Lin Oeding: Yes, and over the years I have had wonderful opportunities to study on set under many of the great directors of our time. Spending months with Christopher Nolan on The Dark Knight Rises, and Inception. JJ Abrams on Star Trek and Edward Zwick on The Last Samurai. All the different movies over the years, you gain something from each one. So, I have been able to work as a performer and a stunt coordinator, in 17 countries. You get to see the world while learning a lot about filmmaking.
That is an extensive list, with so different films over the years, and there is a lot of impressive work there! I can imagine you’ve learned a lot.
Lin Oeding: I think, like with anything in life, when you are surrounded by people at a pro-level you learn two things: You learn what to do, and you sometimes learn what not to do. You know, there’s not enough hours in a life to make all the mistakes yourself, so you have to learn the pro’s and con’s from other people.

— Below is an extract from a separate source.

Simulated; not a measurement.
{"material": "I-4 Hg₂GeSe₄(001) on Fm-3m NaCl(100)", "family": "junctions of semiconductors and insulators", "design": {"substrate": "NaCl", "film": "Hg2GeSe4", "fit": 1}, "method": "One abrupt interface between two stoichiometric slabs in vacuum, at 0 K, with the film strained to the substrate. Indices are on the axes of each space group's standard setting. Each crystal was relaxed beforehand in r²SCAN+rVV10 in VASP. The learned potential PET-MAD ranked its faces and endings, and with D3 chose the arrangement, and but for magnetic metals and some other magnets set the film's thinning and inner displacements and each slab's far face, which DFT holds as they are. r²SCAN+rVV10 in our DFT code (PAW, 480 eV, dipole correction) relaxed up to 6 Å on each side of the interface, and the same atoms of each slab alone, for up to three pairs of endings. The values are those of the pair with the highest work of separation less the cost of its two cuts, which is the potential's less what the bare slabs gain in DFT. Band edges are those of the unstrained bulk crystals in HSE06, plus any spin–orbit shift from r²SCAN in VASP, lined up by the atoms' potentials in each slab's middle, and followed to the interface along any field there.", "check_against_measurements": {"summary": "The valence offsets were compared with published measurements on 103 pairs, whatever face was measured, and the conduction offsets on 40, many of them derived from measured gaps. They were 0.91 and 0.93 eV off (root mean square). Half of the valence offsets were within 0.38 eV, but 19 missed by over 1 eV, and the worst by 3.9 eV. Sorted afterwards, those with a face that is said to be made neutral by a partly filled plane, or with a warning of a field, did no better than predicting no change, and those with a gap of over 6 eV were about 1.2 eV off. The work and the dipole are unchecked. About a fifth of the library was added after this comparison: most of its magnets, ordered alloys and semimetals, every crystal of over 24 atoms, and those with Pr, Nd or a noble gas.", "properties": {"valence offset": {"bar": "missed, with a mean error in a change of 0.92 eV, against a bar of 0.35 and 1.76 for predicting no change", "least_change_taken_as_resolved": "0.95 eV"}, "conduction offset": {"bar": "missed, with a mean error in a change of 0.70 eV, against a bar of 0.35 and 1.42 for predicting no change", "least_change_taken_as_resolved": "0.95 eV"}}}, "known_limit": "Our DFT code often warns that a k-mesh, which is shifted off Γ, lacks the crystal's symmetry. For 107 bulk crystals with that warning, the HSE06 gaps were within 0.1 eV of VASP's. Its effect on the slabs is untested.", "warnings": ["Nothing tests how far the two crystals would react in time, or whether this interface could be grown. Other faces, endings or oxygen contents can give very different values."], "caution": "Some of these results are doubtful; see the notes after them.", "substrate": {"formula": "NaCl", "space_group": "Fm-3m", "lattice_lengths_A": [5.551, 5.551, 5.551], "face": "(100)", "cells_in_the_ending": 1, "outer_planes_before_relaxing": "NaCl, NaCl at 2.8 Å", "on_the_relaxed_bare_face": "each element's outermost atom lies at a depth of 0.0 Å for Cl and 0.1 Å for Na", "hse06_gap_eV": 6.69, "r2scan_rvv10_gap_without_spin_orbit_coupling_eV": 6.02, "spin_orbit_coupling_included": false, "bare_ionisation_energy_eV": 7.54, "bare_electron_affinity_eV": 0.86}, "film": {"formula": "Hg2GeSe4", "space_group": "I-4", "lattice_lengths_A": [5.728, 5.728, 11.331], "face": "(001)", "cells_in_the_ending": 2, "outer_planes_before_relaxing": "Hg, Se₄ at 1.3 Å, Hg₂Ge₂ at 2.8 Å", "on_the_relaxed_bare_face": "each element's outermost atom lies at a depth of 0.0 Å for Hg, 0.1 Å for Se and 1.7 Å for Ge", "note": "The lattice lengths are the unstrained crystal's, and the bare levels the strained film's.", "hse06_gap_eV": 1.12, "r2scan_rvv10_gap_without_spin_orbit_coupling_eV": 0.77, "spin_orbit_coupling_included": true, "bare_ionisation_energy_eV": 5.68, "bare_electron_affinity_eV": 4.56}, "fit": "2 cells of Hg₂GeSe₄(001) on 4 of NaCl(100), with [100] along [001], in 61.6 Å² and 112 atoms; the film is strained by −3.1% and −3.1% in the plane and +4.1% along its normal", "values": {"valence_offset_eV": 2.3, "conduction_offset_eV": -3.26, "work_of_separation_J_per_m2": 0.32, "shortest_distance_across_A": 3.01, "interface_dipole_eV": 0.44, "alignment": "straddling (type I), with the lower conduction edge in Hg₂GeSe₄ and the higher valence edge in Hg₂GeSe₄"}, "standard_errors": {}, "definitions": {"valence_offset_eV": "The film's valence edge less the substrate's.", "conduction_offset_eV": "The film's conduction edge less the substrate's.", "work_of_separation_J_per_m2": "The energy to part the interface into two relaxed slabs, with the film still strained.", "shortest_distance_across_A": "The shortest distance between an atom of the substrate and one of the film.", "interface_dipole_eV": "How far joining raises the film's levels against the substrate's, from where a common vacuum level puts them."}, "search": ["the learned potential PET-MAD, with D3's dispersion, relaxed 32 placings, and has a work of separation of 0.34 J/m² for this one", "NaCl ends, before relaxing and in one cell of its face, in NaCl, NaCl at 2.8 Å", "Hg₂GeSe₄(001) is made neutral by a partly filled outer plane, and ends, before relaxing and in 2 cells of its face, in Hg, Se₄ at 1.3 Å, Hg₂Ge₂ at 2.8 Å"], "other_endings": [], "bonding": "shortest distance across 3.01 Å (Se–Na, the film's atom first); contacts within 1.17 times their covalent radii and 0.7 Å of both atoms' shortest: Se–Na 6.5 per nm² at 3.01–3.24 Å, Hg–Na 1.6 per nm² at 3.37 Å", "structure": {"cell_A": [[3.925, 3.925, 0.0], [-7.851, 7.851, 0.0], [0.0, 0.0, 53.76]], "symbols": "Na Cl Na Cl Na Cl Na Cl Na Cl Na Cl Na Cl Na Cl Na Cl Na Cl Na Cl Na Cl Na Cl Na Cl Na Cl Na Cl Na Cl Na Cl Na Cl Na Cl Na Cl Na Cl Na Cl Na Cl Na Cl Na Cl Na Cl Na Cl Hg Se Se Se Se Hg Ge Hg Ge Se Se Se Se Hg Hg Se Se Se Se Hg Ge Hg Ge Se Se Se Se Hg Hg Se Se Se Se Hg Ge Hg Ge Se Se Se Se Hg Hg Se Se Se Se Hg Ge Hg Ge Se Se Se Se Hg", "substrate_atoms": 56, "positions_from_the_learned_potential_A": [[-3.92, 3.92, 6.61], [-1.96, 5.89, 6.51], [-1.95, 5.89, 9.32], [-3.92, 7.85, 9.35], [-3.93, 3.93, 12.12], [-1.96, 5.89, 12.12], [-1.96, 5.89, 14.9], [-0.0, 3.93, 14.9], [-3.93, 3.93, 17.67], [-1.96, 5.89, 17.67], [-1.96, 5.87, 20.47], [-0.01, 7.86, 20.47], [0.04, 7.8, 23.25], [-1.99, 5.91, 23.24], [-3.92, 7.85, 6.61], [-5.89, 5.89, 6.51], [-5.88, 5.89, 9.32], [-7.85, 7.85, 9.35], [-3.93, 7.85, 12.12], [-1.96, 9.81, 12.12], [-1.96, 9.81, 14.9], [-0.0, 7.85, 14.9], [-3.93, 7.85, 17.67], [-1.96, 9.81, 17.67], [-1.99, 9.77, 20.45], [-3.96, 7.83, 20.43], [-3.98, 7.71, 23.1], [-2.07, 9.76, 23.3], [-7.85, 7.85, 6.61], [-5.89, 9.81, 6.51], [-5.88, 9.82, 9.32], [0.0, 3.92, 9.35], [0.0, 0.0, 12.12], [1.96, 1.96, 12.12], [1.96, 1.96, 14.9], [-3.93, 7.85, 14.9], [0.0, 0.0, 17.67], [1.96, 1.96, 17.67], [1.98, 1.99, 20.46], [-7.81, 7.86, 20.44], [0.05, 0.12, 23.14], [-5.78, 9.85, 23.34], [0.0, 3.92, 6.61], [-1.96, 1.96, 6.51], [-1.95, 1.97, 9.32], [-3.92, 3.92, 9.35], [0.0, 3.93, 12.12], [1.96, 5.89, 12.12], [-1.96, 1.96, 14.9], [3.93, 3.93, 14.9], [0.0, 3.93, 17.67], [1.96, 5.89, 17.67], [-1.96, 1.97, 20.46], [0.02, 3.92, 20.47], [-0.03, 3.98, 23.27], [-1.93, 1.94, 23.2], [0.0, 5.74, 47.25], [-2.46, 5.87, 46.97], [-1.89, 9.42, 47.11], [1.87, 2.05, 47.1], [-1.47, 1.69, 46.96], [-5.88, 7.7, 45.71], [-2.1, 7.81, 45.49], [-1.96, 3.78, 45.19], [2.1, 3.67, 45.48], [-3.85, 7.99, 43.93], [-0.31, 7.39, 43.94], [0.31, 4.1, 43.93], [-4.0, 11.34, 43.93], [-3.92, 5.74, 42.56], [0.0, 1.82, 42.56], [-2.24, 9.85, 41.13], [-5.61, 9.49, 41.13], [1.69, 5.92, 41.13], [-1.68, 5.56, 41.13], [1.98, 3.78, 39.58], [-5.88, 7.71, 39.59], [-1.95, 7.7, 39.58], [-1.96, 3.78, 39.59], [-7.65, 8.01, 38.04], [-4.11, 7.41, 38.05], [-3.73, 4.08, 38.04], [-0.18, 3.48, 38.05], [-3.92, 9.67, 36.66], [0.0, 5.74, 36.66], [1.69, 1.99, 35.23], [2.24, 5.56, 35.23], [-2.24, 5.92, 35.23], [-1.68, 9.49, 35.23], [-1.95, 3.78, 33.68], [1.97, 3.78, 33.7], [-5.87, 7.7, 33.68], [-1.96, 7.71, 33.7], [0.2, 4.08, 32.15], [-4.11, 11.34, 32.16], [-3.73, 8.01, 32.15], [-0.18, 7.41, 32.16], [0.04, 1.81, 30.76], [-3.94, 5.74, 30.77], [1.71, 6.01, 29.4], [-1.7, 5.49, 29.39], [-2.28, 9.85, 29.34], [-5.55, 9.51, 29.34], [-1.74, 7.64, 27.93], [-1.96, 3.78, 27.72], [1.74, 3.88, 27.93], [-5.87, 7.71, 27.83], [-3.75, 3.85, 26.25], [-0.17, 3.65, 26.25], [0.15, 0.34, 26.33], [-4.06, 7.23, 26.31], [-3.92, 9.68, 25.83]], "relaxed_positions_A": [[-3.92, 3.92, 6.61], [-1.96, 5.89, 6.51], [-1.95, 5.89, 9.32], [-3.92, 7.85, 9.35], [-3.93, 3.93, 12.12], [-1.96, 5.89, 12.12], [-1.96, 5.89, 14.9], [0.0, 3.93, 14.9], [-3.93, 3.93, 17.67], [-1.96, 5.89, 17.67], [-1.96, 5.87, 20.47], [-0.01, 7.86, 20.47], [0.04, 7.8, 23.25], [-1.99, 5.91, 23.24], [-3.92, 7.85, 6.61], [-5.89, 5.89, 6.51], [-5.88, 5.89, 9.32], [-7.85, 7.85, 9.35], [-3.93, 7.85, 12.12], [-1.96, 9.81, 12.12], [-1.96, 9.81, 14.9], [0.0, 7.85, 14.9], [-3.93, 7.85, 17.67], [-1.96, 9.81, 17.67], [-1.99, 9.77, 20.45], [-3.96, 7.83, 20.43], [-3.98, 7.71, 23.1], [-2.07, 9.76, 23.3], [-7.85, 7.85, 6.61], [-5.89, 9.81, 6.51], [-5.88, 9.82, 9.32], [0.0, 3.92, 9.35], [0.0, 0.0, 12.12], [1.96, 1.96, 12.12], [1.96, 1.96, 14.9], [-3.93, 7.85, 14.9], [0.0, 0.0, 17.67], [1.96, 1.96, 17.67], [1.98, 1.99, 20.46], [-7.81, 7.86, 20.44], [0.05, 0.12, 23.14], [-5.78, 9.85, 23.34], [0.0, 3.92, 6.61], [-1.96, 1.96, 6.51], [-1.95, 1.97, 9.32], [-3.92, 3.92, 9.35], [0.0, 3.93, 12.12], [1.96, 5.89, 12.12], [-1.96, 1.96, 14.9], [3.93, 3.93, 14.9], [0.0, 3.93, 17.67], [1.96, 5.89, 17.67], [-1.96, 1.97, 20.46], [0.02, 3.92, 20.47], [-0.03, 3.98, 23.27], [-1.93, 1.94, 23.2], [0.0, 5.74, 47.25], [-2.46, 5.87, 46.97], [-1.89, 9.42, 47.11], [1.87, 2.05, 47.1], [-1.47, 1.69, 46.96], [-5.88, 7.7, 45.71], [-2.1, 7.81, 45.49], [-1.96, 3.78, 45.19], [2.1, 3.67, 45.48], [-3.85, 7.99, 43.93], [-0.31, 7.39, 43.94], [0.31, 4.1, 43.93], [-4.0, 11.34, 43.93], [-3.92, 5.74, 42.56], [0.0, 1.82, 42.56], [-2.24, 9.85, 41.13], [-5.61, 9.49, 41.13], [1.69, 5.92, 41.13], [-1.68, 5.56, 41.13], [1.98, 3.78, 39.58], [-5.88, 7.71, 39.59], [-1.95, 7.7, 39.58], [-1.96, 3.78, 39.59], [-7.65, 8.01, 38.04], [-4.11, 7.41, 38.05], [-3.73, 4.08, 38.04], [-0.18, 3.48, 38.05], [-3.92, 9.67, 36.66], [0.0, 5.74, 36.66], [1.69, 1.99, 35.23], [2.24, 5.56, 35.23], [-2.24, 5.92, 35.23], [-1.68, 9.49, 35.23], [-1.95, 3.78, 33.68], [1.97, 3.78, 33.7], [-5.87, 7.7, 33.68], [-1.96, 7.71, 33.7], [0.2, 4.08, 32.15], [-4.11, 11.34, 32.16], [-3.73, 8.01, 32.15], [-0.18, 7.41, 32.16], [0.04, 1.81, 30.76], [-3.94, 5.74, 30.77], [1.71, 6.01, 29.4], [-1.7, 5.49, 29.39], [-2.28, 9.85, 29.34], [-5.55, 9.51, 29.34], [-1.74, 7.64, 27.93], [-1.96, 3.78, 27.72], [1.74, 3.88, 27.93], [-5.87, 7.71, 27.83], [-3.75, 3.85, 26.25], [-0.17, 3.65, 26.25], [0.15, 0.34, 26.33], [-4.06, 7.23, 26.31], [-3.92, 9.68, 25.83]], "largest_force_eV_per_A": 0.076}, "notes_on_the_results": {"warnings": ["Hg₂GeSe₄'s bare levels, and so the dipole, are those of its partly filled plane, and may be far from a real surface's. So may the line-up, where the crystals hardly bond."]}, "run_times": ["structure search with the learned potential PET-MAD and D3 (112 atoms): 173 s on 16 vCPUs (AMD EPYC).", "r²SCAN+rVV10 potentials and edges of a bulk crystal in our DFT code, 2 runs (2 to 7 atoms): 4 to 12 s each on 16 vCPUs (AMD EPYC).", "HSE06 band edges of a bulk crystal in our DFT code, 2 runs (2 to 7 atoms): 5 to 19 s each on 16 vCPUs (AMD EPYC, Intel Xeon).", "r²SCAN+rVV10 relaxation of a slab in our DFT code, 3 runs (56 to 112 atoms): 23 to 144 s each on 16 vCPUs (AMD EPYC, Intel Xeon).", "r²SCAN+rVV10 single point of a slab in our DFT code, 3 runs (56 to 112 atoms): 21 to 112 s each on 16 vCPUs (AMD EPYC, Intel Xeon)."]}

That is definitely true, and I think that is great advice! A lot of the readers of our publication are film students, many who are going to school or are interested in the business. I think this is great advice to let our readers know.
Lin Oeding: My advice to film students is this: when I started out I would do whatever I could to be on set. I did a ton of extra work and I had a little black notebook in my jacket and I would write down things that were going on set, whatever the terminologies were, and then I read a lot of books. I worked on a movie called Rushmore with Wes Anderson and Wes said “You know, I didn’t go to Film School. I was a fellow UT Longhorn, Philosophy Major.” And I asked how he became a director. And he said that he read every single book imaginable on filmmaking. And so then after working with Wes I said that I am going to adopt that same mentality. So, I watched countless director commentaries on DVD’s, went to countless workshops, and I took more courses at UCLA between my stunt jobs. It was just sort of, in martial arts we call it the White Belt Mentality, constantly trying to grow and learn in whatever craft it is that you are pursuing in life.
That is great advice as well, and it sounds like you definitely put the work in!
My last question: Going forward, are you hoping to stick to any particular genre given your experience, or do you have anything else that you are hoping to pursue in the future?
Lin Oeding: I think in the infancy stage of my career based on my background I’m getting hired as a result of my action experience, however, my last short film had zero action, and I like the idea of doing non-action things as well. In a lot of the TV shows I’m directing, for NBC and different networks, the sequences and episodes have no action. And some of the episodes have turned out extremely strong. So, for me it’s just about compelling material.